If you’ve walked around on terra-firma long enough you know that life isn’t always a thrill ride packed with exciting adventures and challenge. In fact, it seems the older you become, the more routine and mundane it can get. Life by its very definition would seem to belie that notion. So, why does life end for some people long before they are dead?
It seems the simplest, most profound example is found in our children. Sure, you could make the argument that children live on the left side of life with so many experiences still ahead of them. But, I don’t think that answers the question to our total satisfaction. To simplify the math and lessen the boggle, if life had 100 possible experiences and children only occupied 10 of those experiences, then life would have 90 experiences left for the child which would presumably run short at some point. But, life’s expression is unlimited and humans don’t live long enough to exhaust its supply. So, there must be another answer…
Let’s assume because of the vastness of the creation and the endless variable combinations for happiness, the real issue lies not in the experience of life but in the experience of the end-user. Or better maybe, the thrill of life isn’t found in the experience, it’s found in the expectation and mindset of the experiencer! Children in stark contrast to adults are completely wide open to learning new things. Their expectation for life is fully alive and thriving. Instead of wrongly concluding they can already see, they are still looking for something. They instinctively know there is more to learn, more to see, more to experience. Their joy is found in their expectation. They are blessed because of their humble hearts! Their excitement is discovered in what they don’t know. They are all of us minus the life experience and wrong teaching. They aren’t a young version of us, they are a pure version of us…
Children have another distinct advantage over us, not by intention, but by virtue of how they live. Children, the budding prototypes, live only in the moment. Taking them back in time to review some wrong done takes effort. They are eager to move on from there and once you are satisfied, move on again. They don’t carry wrongs around like some weighted anchor, allowing them to color and experience their present. Instead they choose to live now and experience now. That is natural. That is human design. Rehearsing wrongs done; reviewing all that isn’t good with life now; dwelling on everything that isn’t how it “should” be or how you “want” it to be is a sickness that people have learned. It’s a sickness because none of those aspects, though very common, aid in getting you to the life you might enjoy. They serve only to color your experience and help you conclude, “the thrill of living is gone.”
You see, the problem with adulthood isn’t your age, it’s all the stupid, wrong stuff you started toting around to no benefit. You learned some cool stuff also and then wrongly concluded that you knew all stuff. You formed a skeleton sketch of learning then attempted to hang every new concept somewhere on that skeleton. You thought you already knew and in knowing closed yourself off to life; real life! Now no-one can tell you anything. All of your cause and effects have already been caused and effected. You cannot find an answer to your suffering because you already know why you are suffering, but you also somehow know it cannot be remedied. You are smart and by God, you know stuff! And in your knowing, you know that an unfulfilled life or an unhappy life is to be expected and you should just be happy that you woke up today! So I ask, is being awake as opposed to being asleep enough or do you need someone or something to really wake you up?

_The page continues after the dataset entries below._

DFT results

DFT (LDA) gives S(Se)[0] in Zn4S2SeTe (Pm, monoclinic) (supercell size: 32 atoms, reference: pure elements) (remark: doubtful: it includes the strain energy of another functional's geometry) a defect formation energy of -0.40 eV.

DFT-PBE predicts that a neutral O vacancy (next to 1 Ga and 3 In) in InGaZnO4 (R3m) (28-atom cell, from the pure elements) (remark: doubtful: it includes the strain energy of another functional's geometry) has a defect formation energy of 4.14 eV.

DFT results

Q: What does r²SCAN give for strontium pyroniobate (Cmcm)?
A: The electron density of states mass is 0.89 m_e, the effective density of conduction states at 300 K is 2.1e+19 per cm³, the distance to the next conduction band is 0.27 eV, the hole mass is 3.5 m_e, the hole density of states mass is 8.4 m_e and the effective density of valence states at 300 K is 6.1e+20 per cm³.

Q: What does r²SCAN give for 6H-Ru2InBa3O9?
A: The electron density of states mass is 18 m_e, the effective density of conduction states at 300 K is 1.9e+21 per cm³, the distance to the next conduction band of its spin is 0.00 eV, the hole mass is 4.5 m_e, the hole density of states mass is 5.0 m_e and the effective density of valence states at 300 K is 2.8e+20 per cm³.

Q: What does r²SCAN+rVV10 give for Cd(NH3)2I2 (C2/m)?
A: The electron density of states mass is 0.32 m_e, the effective density of conduction states at 300 K is 4.5e+18 per cm³, the distance to the next conduction band is 1.41 eV, the hole mass is 1.1 m_e, the hole density of states mass is 2.5 m_e and the effective density of valence states at 300 K is 1e+20 per cm³.

Task: estimate the r²SCAN+U+rVV10 result for VK3Cl6 (P21/c).
Answer: electron density of states mass 10 m_e, effective density of conduction states at 300 K 7.9e+20 per cm³, distance to the next conduction band of its spin 0.00 eV, distance to the conduction bottom of the other spin 1.20 eV, hole mass 14 m_e and hole density of states mass 8.7 m_e

Q: What does r²SCAN give for CaK3HP2O8 (C2/m)?
A: The electron density of states mass is 0.52 m_e, the effective density of conduction states at 300 K is 9.4e+18 per cm³, the distance to the next conduction band is 1.29 eV, the hole mass is 3.7 m_e, the hole density of states mass is 5.5 m_e and the effective density of valence states at 300 K is 3.3e+20 per cm³.

Q: What does r²SCAN+U+rVV10 give for MnTlICl2 (P21/m)?
A: The electron density of states mass is 1.4 m_e, the effective density of conduction states at 300 K is 4.3e+19 per cm³, the distance to the next conduction band of its spin is 0.05 eV, the hole mass is 1.6 m_e, the hole density of states mass is 4.6 m_e and the effective density of valence states at 300 K is 2.5e+20 per cm³.

Q: What does r²SCAN+U give for ZnCoGeO4 (P4122)?
A: The electron density of states mass is 0.30 m_e, the effective density of conduction states at 300 K is 4e+18 per cm³, the distance to the next conduction band of its spin is 1.28 eV, the hole mass is 29 m_e, the hole density of states mass is 22 m_e and the effective density of valence states at 300 K is 2.5e+21 per cm³.

Task: estimate the r²SCAN result for CdMgCaF6 (P42nm).
Answer: electron density of states mass 0.60 m_e, effective density of conduction states at 300 K 1.2e+19 per cm³, distance to the next conduction band 1.19 eV, hole mass 3.0 m_e, hole density of states mass 12 m_e and effective density of valence states at 300 K 1.1e+21 per cm³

Have you ever had someone die that you love or suffered some other catastrophic event that sort of snapped you back into reality? Did the negative event truly bring you back around or did the negative event cause you to reconsider or even rethink what you thought you already knew? I think it is the latter… But, I also think we don’t need tragedy or negativity to wake us up. It seems we need to find that humility and coach-ability we had when we didn’t know so much. Perhaps we need to view life through a different lens. One that isn’t so quick to conclude and categorize and judge. Maybe, just maybe all the things we think we know so well, we really don’t understand at all. Perhaps we are doing something in our own hearts that sours and tires our own experience? Maybe we have grown so accustomed to the boredom; to the lack of vitality that we consider it to be normal. Possibly someone has sold us all a lie…

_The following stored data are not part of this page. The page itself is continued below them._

According to GGA-PBEsol, the (100) surface of Sr2Ti2As2OF2 [I4/mmm] (8.0 Å film) has a surface energy of 1.10 J/m2.

According to HSE, the (010) facet of monoclinic Ca2PbSnO6 [P21/c] (film thickness 8.7 Å) has a surface energy of 1.18 J/m2.

According to HSE, the (001) facet of monoclinic Mg2PdAu8 [C2/m] (film thickness 6.2 Å) (remark: doubtful: it includes the strain energy of another functional's geometry) has a surface energy of 1.07 J/m2.

At the PET-OMat-S (machine-learned potential) level, the (110) facet of tetragonal Mg3La4Sc [P4/mmm] (film thickness 11.0 Å) shows a surface energy of 0.66 J/m2.

At the MACE-MPA-0 (machine-learned potential) level, the (11-20) facet of trigonal FeCo5Pd2 [P3m1] (film thickness 3.8 Å) shows a surface energy of 2.08 J/m2.

According to r²SCAN, the (100) facet of tetragonal SrHfPt [P4/nmm] (film thickness 4.7 Å) has a surface energy of 0.98 J/m2.

At the r2SCAN+SOC level, the (110) facet of monoclinic Sc2Hf2N3 [C2/m] (film thickness 9.1 Å) (remark: doubtful: it includes the strain energy of another functional's geometry) shows a surface energy of 2.47 J/m2.

At the r2SCAN+rVV10 level, the (100) facet of tetragonal ordered Mg0.5Zn0.5O [P4/nmm] (film thickness 4.5 Å) shows a surface energy of 2.42 J/m2.

At the GAM level, the (001) facet of orthorhombic Ti5WRu6 [Immm] (film thickness 19.4 Å) (remark: doubtful: it includes the strain energy of another functional's geometry) shows a surface energy of 2.84 J/m2.

According to GGA-PBEsol, the (110) facet of tetragonal Ti2NbCo [P4/mmm] (film thickness 6.4 Å) has a surface energy of 2.26 J/m2.

At the GGA-PBEsol level, the (110) facet of orthorhombic BaPdS2 [Cmcm] (film thickness 5.7 Å) shows a surface energy of 0.38 J/m2.

According to BEEF-vdW, the (101) facet of tetragonal Ti5GeSb2 [I4/mcm] (film thickness 11.5 Å) (remark: doubtful: it includes the strain energy of another functional's geometry) has a surface energy of 1.51 J/m2.

According to r²SCAN, the (10-10) facet of trigonal CdZn2S3 [P31m] (film thickness 11.7 Å) has a surface energy of 0.44 J/m2.

According to HSE, the (110) surface of MoGeSi [P4/mmm] (9.2 Å film) (remark: doubtful: it includes the strain energy of another functional's geometry) has a surface energy of 2.24 J/m2.

At the GGA-PBEsol level, the (100) facet of tetragonal BaMnPF [P4/nmm] (film thickness 5.9 Å) shows a surface energy of 0.88 J/m2.

According to HSE, the (010) surface of Rb2CaZn2Se4 [C2/m] (8.2 Å film) has a surface energy of 0.48 J/m2.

So, how can you get your thrill back? You have to check back in with life. You’ve got to drop like a hot rock your endless presumptions and assumptions, predictions and analysis. You’ve got to come clean with life and quit pretending you know when you don’t know. You must return to asking questions; lots and lots of questions. Inquire about things you previously thought you knew about. Break out of your routines that no longer serve you. Break out of anything that no longer works for you. And above all else, like a child, return to your unchastened, unrestricted honesty. Get honest about how things are and how you feel and quit pretending because everyone else is pretending! Refuse to assume it is just the way life is as life by definition is everything but that!
Finally, come back to life’s Author and Creator, who can make known to you the path of life, in whom’s presence there is fullness of joy and at whose right hand there are pleasures forever more… That, my friends, is a thrilling, exciting and adventuresome life!